Think about it, said the pro-slavery skeptics. Most black Americans are uneducated, desperate, and friendless. The first white person who gives them a buck and a drink will win their undying loyalty. And if that white person asks them to loot a store or raze the postmaster’s office or kill the governor, what black person wouldn’t want to wreak some revenge on the whites who enslaved him? Black people have a chip on their shoulder, said the skeptics. Set them loose with no skills and hearts full of anger, and you’re not going to like what you see.


We’d love to end slavery, they said. We see that it’s not consistent with democracy’s principles. But it’s just too late to undo slavery’s ill effects, so you have to choose: the problems slavery causes (a sometimes guilty conscience), or the problems ending slavery will cause (rioting, rape, murder, fire, dictatorship). Which will you choose?


These were repellent yet powerful arguments during the revolutionary and founding period. Like democracy itself, ending slavery was for many whites a radical experiment whose outcome no one knew for sure.

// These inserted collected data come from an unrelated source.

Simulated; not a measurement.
{"formula": "SiC", "space_group": "P3m1", "property": "barrier to an ion's migration", "of": {"ion": "C", "charge": -4, "mechanism": "vacancy", "path": "the easiest"}, "method": {"name": "r²SCAN in a supercell, on paths from nudged elastic bands in the learned potential PET-MAD", "program": "The DFT code, with UPET 0.3.1 and ASE 3.30 for the paths", "known_error": "Ions with a charge of over 2, whose supercells err more, weren't tested against measurements, but plain r²SCAN missed 15 measured barriers of other vacancies by 0.12 eV on average."}, "notes": ["The remaining notes are on the crystal's structure and ground state.", "The gap in r²SCAN is typically 20 to 30% too narrow, by our tests."], "caution": "Some of these results are doubtful; see the notes after them.", "structure": {"cell": {"a": 3.078, "c": 12.593}, "sites": [["Si", "1a", 0, 0, 0], ["Si", "1a", 0, 0, 0.4005], ["Si", "1b", "1/3", "2/3", 0.2001], ["Si", "1b", "1/3", "2/3", 0.6005], ["Si", "1c", "2/3", "1/3", 0.8003], ["C", "1a", 0, 0, 0.15], ["C", "1a", 0, 0, 0.5509], ["C", "1b", "1/3", "2/3", 0.3505], ["C", "1b", "1/3", "2/3", 0.7505], ["C", "1c", "2/3", "1/3", 0.9503]], "relaxed_in": "r²SCAN", "starting_structure": "a calculated one from the Materials Project"}, "values": {"barrier_eV": null}, "ground_state": {"method": "r²SCAN", "program": "dft", "energy_above_hull_meV_per_atom": 0, "magnetic_order": "none"}, "notes_on_the_results": {"notes": ["No barrier is given, since with the charge of C as a simple ion, the vacancy's supercell has an empty level that is no higher than the top of the crystal's valence band, so the vacancy wouldn't keep that charge in r²SCAN.", "The search ran in the learned potential PET-MAD, in a supercell of 90 atoms that repeats every 9.2 Å, with the crystal's lattice held. The vacancy is made by removing C⁴⁻, against a uniform background charge. C has covalent bonds here, so a real vacancy may take a lower charge.", "As the potential relaxes it in this supercell, without DFT, the vacancy is lowest at C2. It is 0.06 eV higher at C4, 0.07 eV higher at C3, 0.14 eV higher at C5 and 0.17 eV higher at C1. In r²SCAN, C5 is the lowest, and C4 is 0.01 eV higher, C1 is 0.11 eV higher, C2 is 0.18 eV higher and C3 is 0.22 eV higher.", "Energies are counted from the vacancy's lowest form, and the potential's values, in the same supercell, are in brackets. Those values and all of the potential's other figures below come from structures that the potential relaxed and DFT didn't. The potential's figures are counted from its own lowest form, which it puts 0.14 eV below the one that is lowest in r²SCAN. The vacancy's hop calculated in r²SCAN is one from C3 to C3, of 3.08 Å along a, with its saddle at 4.46 eV (4.22).", "The potential's own energies, on structures that it relaxed and DFT didn't, give 4.22 eV in this supercell. Taken as they stand, DFT's give a path in the ab plane at 4.46 eV. That figure fails a check, so it may be far off, and doesn't count as a value.", "In the supercell the potential has 4.22 eV for the saddle that limits its own easiest path, and on the same structures, with no atom moved, a second potential, PET-OMat, has 4.23 eV."]}, "run_times": {"this_property": ["The learned potential PET-MAD, relaxations and nudged elastic bands for a vacancy's hops, then single points of the smaller cell in PET-OMat (89 atoms, at least 10 paths, minima and saddles relaxed again with 269 atoms): 12 min on 16 vCPUs (AMD EPYC).", "The learned potential PET-MAD, finite-difference Hessian to precondition DFT's steps, 6 runs (89 atoms): 82 s to 1.7 min each on 4 vCPUs (AMD EPYC), summing to 9.5 min.", "r²SCAN single point, 34 runs (89 atoms, 1 k-point, charged cell): 11 to 21 s each on 4 vCPUs (AMD EPYC), summing to 9.2 min.", "Together these used 4.4 vCPU-hours."]}}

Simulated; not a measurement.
{"formula": "V4Sn2CN", "space_group": "P-3m1", "property": "altermagnetism and spin splitting", "method": {"name": "r²SCAN", "program": "dft", "known_error": "Its classing of a given order agreed with a second analysis for all 137 antiferromagnets in our tests, so it is as sure as the calculated order and structure."}, "notes": ["In the calculated order, spins are opposed in all of the V2–V2 pairs at 2.63 Å and in all of the V1–V1 pairs at 2.68 Å. An element's sites are numbered as they come in the structure. The real crystal's pattern can be another.", "The values leave out spin–orbit coupling.", "The remaining notes are on the crystal's structure and ground state.", "r²SCAN can give a metal moments that are too large, or that the real one lacks, and can choose the wrong order."], "structure": {"cell": {"a": 3.12, "c": 12.949}, "sites": [["V", "2d", "1/3", "2/3", 0.0766], ["V", "2d", "1/3", "2/3", 0.4261], ["Sn", "2d", "1/3", "2/3", 0.7503], ["C", "1a", 0, 0, 0], ["N", "1b", 0, 0, 0.5]], "relaxed_in": "r²SCAN", "starting_structure": "a calculated one from the Open Quantum Materials Database"}, "values": {"is_altermagnet": false, "largest_spin_moment_within_a_sphere_μB": 1.23}, "ground_state": {"method": "r²SCAN", "program": "dft", "energy_above_hull_meV_per_atom": 85, "magnetic_order": "antiferromagnetic"}, "notes_on_the_results": {"notes": ["It isn't an altermagnet, since an inversion takes one spin's atoms to the other's, which makes the two spins' bands the same at every k-point. None of the orders that were searched is one."]}}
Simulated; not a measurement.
{"formula": "KSr2AcSe4", "space_group": "P2/m", "property": "effective masses", "method": {"name": "r²SCAN+rVV10 without spin–orbit coupling or phonons, as the bare bands' conductivity masses, averaged over each edge's carriers at 300 K", "program": "The DFT code and BoltzTraP2 26.3.1", "known_error": "In our tests against HSE06 with spin–orbit coupling, r²SCAN's mean masses were 8% off for the electrons of 12 semiconductors and 13% off for the holes of nine, which were mostly too light."}, "notes": ["A carrier's mass is the harmonic mean over directions.", "The distance to the next band is the least at one k-point, among the states within 0.1 eV of the edge.", "Spin–orbit coupling on its heavy atoms can change the masses markedly.", "The remaining notes are on the crystal's structure and ground state.", "The gap in r²SCAN+rVV10 is typically 20 to 30% too narrow, by our tests.", "With spin–orbit coupling a gap in r²SCAN+rVV10 is usually too narrow, so it needn't be nearer the real one than the gap without."], "structure": {"cell": {"a": 7.709, "b": 4.484, "c": 7.722, "beta": 108.71}, "sites": [["K", "1a", 0, 0, 0], ["Sr", "1e", 0.5, 0.5, 0], ["Sr", "1g", 0.5, 0, 0.5], ["Ac", "1f", 0, 0.5, 0.5], ["Se", "2m", 0.2511, 0, 0.743], ["Se", "2n", 0.2599, 0.5, 0.2654]], "relaxed_in": "r²SCAN+rVV10", "starting_structure": "a calculated one from the Alexandria database"}, "values": {"electron_mass_mₑ": 0.47, "electron_masses_by_direction_mₑ": {"along b": 0.33, "along [101]": 0.33, "along [10−1]": 3.0}, "electron_density_of_states_mass_mₑ": 0.67, "effective_density_of_conduction_states_at_300_K_per_cm3": 1.4e+19, "conduction_bottom_at": "Γ", "distance_to_the_next_conduction_band_eV": 1.42, "hole_mass_mₑ": 1.1, "hole_masses_by_direction_mₑ": {"along [101]": 0.79, "along b": 1.1, "at 2° from [10−1]": 2.1}, "hole_density_of_states_mass_mₑ": 1.4, "effective_density_of_valence_states_at_300_K_per_cm3": 4.2e+19, "valence_top_at": "Γ", "distance_to_the_next_valence_band_eV": 0.0}, "ground_state": {"method": "r²SCAN+rVV10", "program": "dft", "energy_above_hull_meV_per_atom": 38, "magnetic_order": "none"}, "run_times": {"this_property": ["r²SCAN+rVV10 single point with band energies, 6 runs (8 atoms, 36 k-points): from 14 s (bands at 72 k-points) to 43 s (bands at 255 k-points) on 16 vCPUs, summing to 2.5 min.", "BoltzTraP2, band interpolation and Boltzmann transport (8 atoms, 5 bands, 620 irreducible k-points): 29 s on 4 vCPUs (AMD EPYC).", "Together these used 41 vCPU-minutes."]}}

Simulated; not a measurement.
{"formula": "ScF3", "space_group": "Pm-3m", "property": "quasiparticle band gap", "method": {"name": "G₀W₀ from r²SCAN, without phonons or spin–orbit coupling", "program": "dft", "known_error": "In our tests on 11 crystals to which it gave over 7 eV, G₀W₀ from r²SCAN missed the measured band gap by 0.45 eV on average and by up to 0.9, and was too wide in all five oxides and too narrow in three of four fluorides."}, "notes": ["Excitons absorb light below this gap: in our calculations on halides by 0.1 eV in a network with a narrow gap, as in PbI₂, and by 0.5 to 2.3 eV where the gap is wide or the complexes are separate, as in NaCl, LiF and Cs₂TiBr₆.", "The DFT code gives the quasiparticle levels, and our own scripts extrapolate them in plane waves and k-points and interpolate them onto a denser mesh of k-points."], "values": {"band_gap_eV": 11.7, "gap_type": "indirect", "valence_top_at": "R", "conduction_bottom_at": "Γ", "least_direct_gap_eV": 12.22, "least_direct_gap_at": "Γ", "numerical_error_eV": 0.09, "quasiparticle_weight_at_valence_top": 0.78, "quasiparticle_weight_at_conduction_bottom": 0.82, "gap_between_the_same_states_in_r²SCAN_eV": 6.98, "gap_between_the_same_states_with_bare_exchange_eV": 22.3}, "structure": {"cell": {"a": 4.03}, "sites": [["Sc", "1a", 0, 0, 0], ["F", "3d", 0.5, 0, 0]], "relaxed_in": "r²SCAN", "starting_structure": "a calculated one from the Materials Project"}, "ground_state": {"method": "r²SCAN", "program": "dft", "energy_above_hull_meV_per_atom": 0, "band_gap_eV": 6.98, "magnetic_order": "none"}, "notes_on_the_results": {"notes": ["On 128 k-points, with the screening and the empty bands cut off at 100 eV, G₀W₀'s gap is an unconverged 11.39 eV. Extrapolating the mesh, from 32 and 128 points, changes that by 0.00 eV. Extrapolating the basis, by runs with harder PAW files and cutoffs of up to 600 eV on a coarser mesh, changes it by +0.30 eV. The numerical error is about ±0.09 eV, mostly from the basis.", "Leaving out phonons usually makes so wide a gap wider than the real one, but G₀W₀ itself can fall short here, and the two errors then partly cancel: against measured gaps with the phonons' narrowing removed, G₀W₀ from r²SCAN was 0.3 eV too narrow in MgO and 0.9 in LiF.", "The remaining notes are on the crystal's structure and ground state.", "The crystal's relaxation began in space group R32 with 4 atoms in the primitive cell, and ended within 0.03 Å of the higher symmetry of space group Pm-3m."]}, "run_times": {"this_property": ["G₀W₀@r²SCAN quasiparticle energies with their ground state, 5 runs (4 atoms): from 5 s (2×2×2 k-mesh, 165 bands, 100 eV screening cutoff) to 40 s (2×2×2 k-mesh, 1,205 bands, 400 eV screening cutoff) on 4 vCPUs (Intel Xeon), summing to 77 s.", "G₀W₀@r²SCAN quasiparticle energies with their ground state (4 atoms, 2×2×2 k-mesh, 2,201 bands, 600 eV screening cutoff): 21 s on 16 vCPUs (AMD EPYC).", "r²SCAN single point with band energies (4 atoms, 128 k-points, bands at 8 k-points): 6 s on 4 vCPUs (Intel Xeon).", "Together these used 11 vCPU-minutes."]}}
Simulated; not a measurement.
{"formula": "KCuThSe3", "space_group": "Cmcm", "property": "Bader charges", "method": {"name": "r²SCAN+rVV10, with Bader's analysis of the density", "program": "our DFT code", "known_error": "In our tests on over 100 crystals, our DFT code's and VASP's mean charges of an element differed by 0.01 e in the median, and by about 0.3 e at most, in perchlorates, where our DFT code's match a calculation with all the electrons."}, "notes": ["A Bader charge is not an oxidation state: in a salt it's usually smaller, and in an alloy it also counts how the atoms share the space.", "Our own script averages the atoms' charges, and gives any maximum of the density on a bond between two like atoms of a non-metal or metalloid to those atoms.", "The values leave out spin–orbit coupling.", "The remaining notes are on the crystal's structure and ground state.", "r²SCAN+rVV10 puts Cu's and Ag's filled d levels too high, so such a compound's gap is typically 0.6 to 1.1 eV too narrow, and can close."], "structure": {"cell": {"a": 4.188, "b": 14.241, "c": 10.898}, "sites": [["K", "4c", 0, 0.254, 0.25], ["Cu", "4c", 0, 0.5315, 0.25], ["Th", "4a", 0, 0, 0], ["Se", "4c", 0, 0.9313, 0.25], ["Se", "8f", 0, 0.3684, 0.5682]], "relaxed_in": "r²SCAN+rVV10", "starting_structure": "a calculated one from the Open Quantum Materials Database"}, "values": {"mean_charges_e": {"K": 0.82, "Cu": 0.3, "Th": 2.21, "Se": -1.11}, "mean_basin_volumes_Å3": {"K": 21.2, "Cu": 15.1, "Th": 21.4, "Se": 35.0}}, "ground_state": {"method": "r²SCAN+rVV10", "program": "our DFT code", "energy_above_hull_meV_per_atom": 0, "magnetic_order": "none"}, "run_times": {"this_property": ["Our DFT code, r²SCAN+rVV10 single point with Bader charges (12 atoms, 144 k-points): 51 s on 4 vCPUs (Intel Xeon)."]}}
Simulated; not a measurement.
{"formula": "Ba(OH)2·3H2O", "space_group": "Pnma", "property": "Bader charges", "method": {"name": "r²SCAN+rVV10, with Bader's analysis of the density", "program": "our DFT code", "known_error": "In our tests on over 100 crystals, our DFT code's and VASP's mean charges of an element differed by 0.01 e in the median, and by about 0.3 e at most, in perchlorates, where our DFT code's match a calculation with all the electrons."}, "notes": ["Sites are numbered by element in the order of the structure's list, and are given only where an element's atoms differ by 0.05 e or more.", "A Bader charge is not an oxidation state: in a salt it's usually smaller, and in an alloy it also counts how the atoms share the space.", "Our own script averages the atoms' charges, and gives any maximum of the density on a bond between two like atoms of a non-metal or metalloid to those atoms.", "The remaining notes are on the crystal's structure and ground state.", "The gap in r²SCAN+rVV10 is typically 20 to 30% too narrow, by our tests."], "values": {"mean_charges_e": {"Ba": 1.68, "O": -1.31, "H": 0.61}, "charges_of_unlike_sites_e": {"H1": 0.56, "H2": 0.62, "H3": 0.63, "H4": 0.63}, "mean_basin_volumes_Å3": {"Ba": 24.2, "O": 17.1, "H": 1.7}}, "structure": {"cell": {"a": 7.527, "b": 11.192, "c": 5.876}, "sites": [["Ba", "4c", 0.0337, 0.25, 0.078], ["O", "4c", 0.3946, 0.25, 0.9733], ["O", "8d", 0.0586, 0.0784, 0.7561], ["O", "8d", 0.2273, 0.0971, 0.3673], ["H", "8d", 0.0391, 0.5225, 0.2592], ["H", "8d", 0.0482, 0.6801, 0.396], ["H", "8d", 0.1686, 0.0839, 0.5196], ["H", "8d", 0.1965, 0.525, 0.8348]], "relaxed_in": "r²SCAN+rVV10", "starting_structure": "a measured one from the Crystallography Open Database"}, "ground_state": {"method": "r²SCAN+rVV10", "program": "our DFT code", "energy_above_hull_meV_per_atom": 0, "magnetic_order": "none"}, "run_times": {"this_property": ["Our DFT code, r²SCAN+rVV10 single point with Bader charges (56 atoms, 80 k-points): 18 s on 16 vCPUs (AMD EPYC)."]}}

So how could slavery exist in our democracy? With difficulty. Even as many Americans (increasingly located in the southern states) argued that it was crucial to democracy, more and more Americans were coming to realize, often uncomfortably, that slavery was a slap in the face to democracy. The argument would not end, the nation would not rest easy about slavery—ever. It would not be long—the span of one long life—before the compromises with slavery in the 1787 constitution tore the union’s political system apart, and culminated in civil war.



Myth: Americans didn’t care about slavery, turning an indifferent eye to the sufferings of enslaved people.

Truth:  There was never a time in the life of the United States when slavery was not a tough issue.

Damage done when we believe in a myth: Believing this myth makes us think we will never end racism and prejudice, because America has always callously embraced both; that Americans just don’t care about equality, and it’s impossible to get justice in America. But if we believe this, we’re just giving ourselves permission to be prejudiced and racist. It’s permission to be inactively angry, to say that criticizing the U.S. as hopelessly hypocritical is actually an action. But it’s not. Cynicism is lazy, and if you see racism and prejudice, you have to fight it, not say “Oh, that’s just how America is.” Because it isn’t now, and it wasn’t then. That’s not the American way.